The Government have also introduced a range of other support to help young people entering education, including care leavers. It includes fee remission and help with other costs, such as books and travel, for all young people. Tuition costs for first level 2 or 3 qualifications will be met in full for all young people up to the age of 25. Financial help is available through adult learning grants, and learner support is offered based on the needs of the individual. Priority is given to the most disadvantaged, and those in care are identified as one of the priority groups for that learner support. In addition, where a former relevant child is in full-time further or higher education, sections 23C and 24B of the Children Act 1989 enable local authorities to provide suitable accommodation during the vacation or pay the young person enough to enable them to secure their own accommodation.
I understand and appreciate the hon.
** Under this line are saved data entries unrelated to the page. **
O 5.841 7.483 1.602
O 10.944 7.481 1.585
O 3.575 9.03 1.585
O 13.851 9.034 1.575
O 11.15 10.217 1.602
O 6.128 13.447 1.602
O 8.6 14.636 1.585
O 5.803 16.378 1.575
Li 7.747 7.41 2.202
Li 5.112 11.833 2.204
Li 10.262 11.904 2.202

A periodic cell (Li37Nb38NiO114, charge -1), relaxed in r2SCAN:
190
Lattice="7.7065 10.3818 4.6279 12.8441 -1.4831 -4.6279 -5.1376 11.8649 -4.6279" pbc="T T T"
O 8.413 8.959 -7.601
O 6.053 10.492 -7.55
O 8.593 11.773 -7.49
Li 5.117 8.874 -6.895
Li 10.289 8.924 -6.933
Li 7.677 13.386 -6.861
Nb 10.263 5.935 -6.241
Nb 2.562 10.383 -6.224
Nb 7.695 10.402 -6.219
Nb 10.287 14.788 -6.245
O 9.277 4.56 -5.374
O 11.942 5.733 -5.372
O 6.827 5.77 -5.363
O 4.462 7.476 -5.358
O 1.572 9.001 -5.357
O 11.829 9.023 -5.372
O -0.864 10.196 -5.37
O 12.148 11.934 -5.357
O 4.14 13.46 -5.353
O 6.803 14.646 -5.35
O 11.973 14.655 -5.368
O 9.62 16.368 -5.367
O 12.218 2.967 -5.316
O 9.591 7.462 -5.338
O 6.711 9.017 -5.313
O 4.222 10.201 -5.331
O 9.365 10.198 -5.313
O 1.868 11.911 -5.338
O 6.993 11.917 -5.287
O 9.278 13.484 -5.311
O 11.882 17.916 -5.346
Li 10.3 2.939 -4.635
Li 2.586 7.419 -4.612
Li 7.707 7.422 -4.611
Li 12.833 7.401 -4.626
Li -0.036 11.884 -4.598
Li 5.118 11.86 -4.592
Li 10.264 11.863 -4.618
Li 7.736 16.298 -4.63
Li 12.865 16.316 -4.616
Nb -2.706 13.355 -3.974
Nb 10.255 -0.047 -3.875
Nb 7.705 4.45 -3.922
Nb 12.833 4.411 -3.937
Nb 0.013 8.882 -3.911
Nb 5.152 8.895 -3.909
Nb 10.269 8.905 -3.916
Nb 7.69 13.34 -3.893
Nb 2.564 13.356 -3.913
Nb 12.839 13.357 -3.922
Nb 10.277 17.779 -3.931
Nb 15.425 17.869 -3.918
O 3.599 3.083 -3.069
O 13.511 5.982 -3.058
O 13.729 8.716 -3.051
O -1.6 12.033 -3.066
O 13.818 11.987 -3.056
O 16.407 16.467 -3.062
O 13.748 17.637 -3.051
O 8.541 -0.175 -3.038
O 5.828 1.531 -3.043
O 10.942 1.519 -3.018
O 8.689 3.088 -3.036
O 13.825 3.098 -3.003
O 6.04 4.284 -3.047
O 11.153 4.258 -3.048
O 3.269 5.986 -3.037
O 8.392 5.994 -3.042
O 0.994 7.52 -3.035
O 6.124 7.528 -3.019
O 11.263 7.531 -3.047
O -1.673 8.722 -3.047
O 3.457 8.714 -3.046
O 8.597 8.723 -3.029
O 0.67 10.438 -3.049
O 5.815 10.44 -3.023
O 10.966 10.444 -3.039
O 16.084 10.45 -3.044
O 3.56 11.99 -3.039
O 8.689 11.986 -3.023
O 0.891 13.184 -3.037
O 6.014 13.19 -3.01
O 11.162 13.18 -3.045
O 16.304 13.17 -3.029
O -1.926 14.894 -3.046
O 3.252 14.894 -3.039
O 8.387 14.891 -3.029
O 13.538 14.899 -3.049
O 1 16.437 -3.04
O 6.122 16.42 -3.035
O 11.278 16.43 -3.043
O 3.47 17.623 -3.041
O 8.601 17.599 -3.046
O 10.945 19.322 -3.035
Li 7.694 1.484 -2.298
Li -0.003 5.895 -2.282
Li 5.148 5.923 -2.288
Li 10.278 5.925 -2.325
Li 15.404 5.92 -2.314
Li 2.556 10.388 -2.302
Li 7.706 10.383 -2.288
Li 12.844 10.372 -2.309
Li -0.033 14.831 -2.335
Li 5.122 14.833 -2.273
Li 10.28 14.833 -2.301
Li 15.418 14.851 -2.32
Li 7.749 19.247 -2.31
Nb 5.21 20.677 -1.675
Nb 0.087 2.888 -1.61
Nb 10.27 2.946 -1.616
Nb 5.138 2.958 -1.593
Nb 2.583 7.418 -1.599
Nb 7.716 7.415 -1.599
Nb 12.845 7.39 -1.621
Nb 17.985 7.426 -1.594
Nb -0.042 11.881 -1.629
Nb 5.132 11.867 -1.593
Nb 10.283 11.868 -1.603
Nb 15.397 11.883 -1.599
Nb 2.565 16.326 -1.587
Nb 7.713 16.306 -1.597
Nb 12.858 16.318 -1.61
O 1.976 0.041 -0.8
O 1.827 2.914 -0.764
O 14.398 10.488 -0.751
O 19.33 10.557 -0.775
O 4.176 1.611 -0.723
O 6.835 2.785 -0.738
O 4.489 4.524 -0.73
O 9.581 4.501 -0.728
O 11.854 6.029 -0.735
O 1.595 6.062 -0.715
O 6.735 6.055 -0.715
O 4.261 7.248 -0.724
O 9.395 7.235 -0.731
O 14.523 7.224 -0.738
O 12.165 8.939 -0.745
O 17.26 8.934 -0.695
O 1.885 8.954 -0.729
O 7.035 8.963 -0.718
O 4.134 10.503 -0.727
O 9.285 10.504 -0.74
O 1.645 11.681 -0.74
O 6.807 11.682 -0.725
O 11.953 11.695 -0.726
O 17.012 11.709 -0.673
O 4.444 13.406 -0.711
O 9.606 13.42 -0.737
O 14.694 13.423 -0.732
O 6.716 14.947 -0.722
O 1.584 14.954 -0.72
O 11.864 14.962 -0.733
O 4.245 16.136 -0.724
O 9.387 16.141 -0.717
O 1.892 17.879 -0.737
O 7.016 17.85 -0.732
O 4.149 19.411 -0.738
O 1.709 20.662 -0.738
Li 7.696 4.439 0.019
Li 2.626 4.483 0.03
Li 5.138 8.911 0.023
Li 10.288 8.903 -0.028
Li 15.391 8.886 0.016
Li 2.551 13.341 0.011
Li 7.72 13.346 0.014
Li 12.837 13.356 0.025
Li 5.124 17.791 0.024
Nb 5.149 5.942 0.718
Nb 10.27 5.884 0.684
Nb 2.556 10.392 0.705
Nb 7.715 10.374 0.72
Nb 12.872 10.371 0.692
Nb 5.147 14.815 0.725
Nb 10.287 14.831 0.714
O 11.177 10.183 1.542
O 8.461 11.966 1.485
O 3.473 5.759 1.578
O 10.993 7.443 1.567
O 5.834 7.487 1.593
O 3.564 9.036 1.59
O 8.719 8.999 1.55
O 13.825 8.994 1.582
O 6.029 10.226 1.584
O 6.16 13.477 1.588
O 8.62 14.645 1.595
O 5.82 16.369 1.583
Li 7.714 7.416 2.322
Li 10.364 11.846 2.254
Li 5.114 11.9 2.332
Ni 7.919 10.907 3.965

A periodic cell (Li37Nb38NiO114, atomic moments summing to 1 μB), relaxed in r2SCAN:
190
Lattice="7.7065 10.3818 4.6279 12.8441 -1.4831 -4.6279 -5.1376 11.8649 -4.6279" pbc="T T T"
Ni 7.7 10.386 -9.11
O 8.396 8.95 -7.691
O 6.14 10.484 -7.711
O 8.588 11.661 -7.707
Li 5.144 8.895 -6.945
Li 10.284 8.898 -6.942
Li 7.716 13.337 -6.949
Nb 10.289 5.928 -6.233
Nb 2.572 10.378 -6.233
Nb 7.723 10.386 -6.208
Nb 10.277 14.841 -6.229
O 12.164 3.037 -5.355
O 9.288 4.569 -5.36
O 6.823 5.755 -5.364
O 11.956 5.764 -5.352
O 4.459 7.475 -5.362
O 9.593 7.476 -5.369
O 1.581 9.018 -5.359
O 6.726 9.014 -5.365
O 11.851 9.011 -5.355
O -0.895 10.205 -5.363
O 4.254 10.206 -5.369
O 9.394 10.218 -5.355
O 1.886 11.921 -5.36
O 7.017 11.923 -5.363
O 12.161 11.928 -5.361
O 4.148 13.47 -5.366
O 9.285 13.467 -5.367
O 6.82 14.653 -5.366
O 11.953 14.662 -5.35
O 9.591 16.377 -5.355
O 11.859 17.922 -5.356
Li 10.283 2.973 -4.623
Li 2.573 7.414 -4.62
Li 7.713 7.412 -4.619
Li 12.849 7.415 -4.613
Li 0.006 11.859 -4.617
Li 5.135 11.868 -4.619
Li 10.285 11.874 -4.613
Li 7.708 16.318 -4.615
Li 12.842 16.317 -4.62
Nb -2.516 13.391 -3.953
Nb 10.249 0.019 -3.944
Nb 7.713 4.45 -3.924
Nb 12.846 4.442 -3.921
Nb 0.002 8.896 -3.921
Nb 5.134 8.896 -3.926
Nb 10.288 8.889 -3.922
Nb 12.845 13.348 -3.924
Nb 2.563 13.353 -3.927
Nb 7.711 13.355 -3.922
Nb 10.283 17.803 -3.924
Nb 15.415 17.757 -3.938
O 5.826 1.536 -3.05
O 10.965 1.536 -3.054
O 8.703 3.083 -3.052
O 6.132 7.536 -3.052
O -1.681 8.715 -3.053
O 8.603 8.716 -3.052
O 0.685 10.438 -3.053
O 5.823 10.441 -3.052
O 16.1 10.442 -3.051
O 3.561 11.99 -3.054
O 8.701 11.987 -3.052
O 6.033 13.176 -3.053
O 13.735 17.619 -3.059
O 8.599 -0.168 -3.046
O 3.569 3.083 -3.047
O 13.842 3.087 -3.04
O 6.034 4.274 -3.048
O 11.167 4.272 -3.046
O 3.261 5.999 -3.049
O 8.396 5.988 -3.049
O 13.528 5.99 -3.041
O 0.99 7.532 -3.047
O 11.265 7.525 -3.04
O 3.46 8.73 -3.047
O 13.732 8.723 -3.046
O 10.963 10.435 -3.047
O -1.576 11.979 -3.043
O 13.838 11.985 -3.044
O 0.892 13.177 -3.048
O 11.169 13.171 -3.049
O 16.299 13.169 -3.049
O -1.863 14.901 -3.035
O 3.252 14.895 -3.043
O 8.397 14.892 -3.048
O 13.534 14.887 -3.044
O 0.993 16.439 -3.049
O 6.13 16.431 -3.048
O 11.273 16.437 -3.046
O 16.401 16.423 -3.046
O 3.459 17.622 -3.05
O 8.609 17.621 -3.038
O 10.964 19.348 -3.048
Li 7.703 1.488 -2.299
Li 0.005 5.931 -2.306
Li 5.141 5.937 -2.307
Li 10.276 5.928 -2.302
Li 15.412 5.938 -2.308
Li 2.567 10.388 -2.307
Li 7.708 10.38 -2.311
Li 12.845 10.383 -2.305
Li 0.014 14.839 -2.292
Li 5.14 14.831 -2.306
Li 10.282 14.834 -2.303
Li 15.416 14.82 -2.3
Li 7.713 19.279 -2.307
Nb -0.003 2.99 -1.638
Nb 5.136 2.973 -1.628
Nb 10.28 2.964 -1.611
Nb 2.569 7.417 -1.61
Nb 7.706 7.421 -1.613
Nb 12.848 7.412 -1.611
Nb 17.963 7.421 -1.631
Nb -0.02 11.866 -1.621
Nb 5.14 11.863 -1.615
Nb 10.276 11.863 -1.609
Nb 15.415 11.869 -1.62
Nb 2.573 16.314 -1.62
Nb 7.706 16.32 -1.614
Nb 12.852 16.317 -1.615
Nb 5.144 20.745 -1.623
O 1.832 0.028 -0.736
O 4.148 1.589 -0.736
O 1.664 2.762 -0.701
O 6.815 2.785 -0.737
O 4.451 4.501 -0.729
O 9.59 4.502 -0.732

Lady’s concerns and the sentiment behind the amendments. I hope that the Committee will understand that the Government are committed to providing support for care leavers in a range of education and training, but we must also recognise the situation regarding care leavers’ access to higher education. Only 6 per cent. of care leavers aged 19, as the hon. Lady said, are in higher education, and that figure has remained largely unchanged for a number of years. I think that we would all agree that that is not acceptable.
The work undertaken on the “Care Matters” Green and White Papers revealed clear evidence that looked-after children face significant additional barriers to higher education. For example, they finish higher education with an average of £2,000 more debt than their peers. During the consultation, children and young people said that many care leavers are put off higher education by the belief that they will not be able to meet the additional costs involved. Some 83 per cent. of young people at consultation events for the National Children’s Bureau “What Makes the Difference?” Green Paper thought that the £2,000 bursary for higher education was a very good idea, and I am sure that Committee members agree. Some 73 per cent. thought that it would encourage more young people in care to go on to higher education.
Although I understand the hon. Lady’s motivation, I hope that she will accept my reassurance that we are committed to supporting care leavers in further education and training, including apprenticeships; and that that she will recognise that the clause acknowledges the unique position of care leavers who enter higher education. The evidence is clear about the specific support that they need to encourage them to take up higher education without incurring additional debt. I hope that she will agree to withdraw her amendment and support the clause.
I certainly support the clause. It is important. I am, of course, rather disappointed by the Minister’s reply, because it is important to identify additional areas where care leavers need support. I appreciate the point about the personal adviser. We hope that the many measures to support young people as they go through school will help to improve the situation, and that the percentage of looked-after children who are not in education, employment or training will be monitored. With that comment, I beg to ask leave to withdraw the amendment.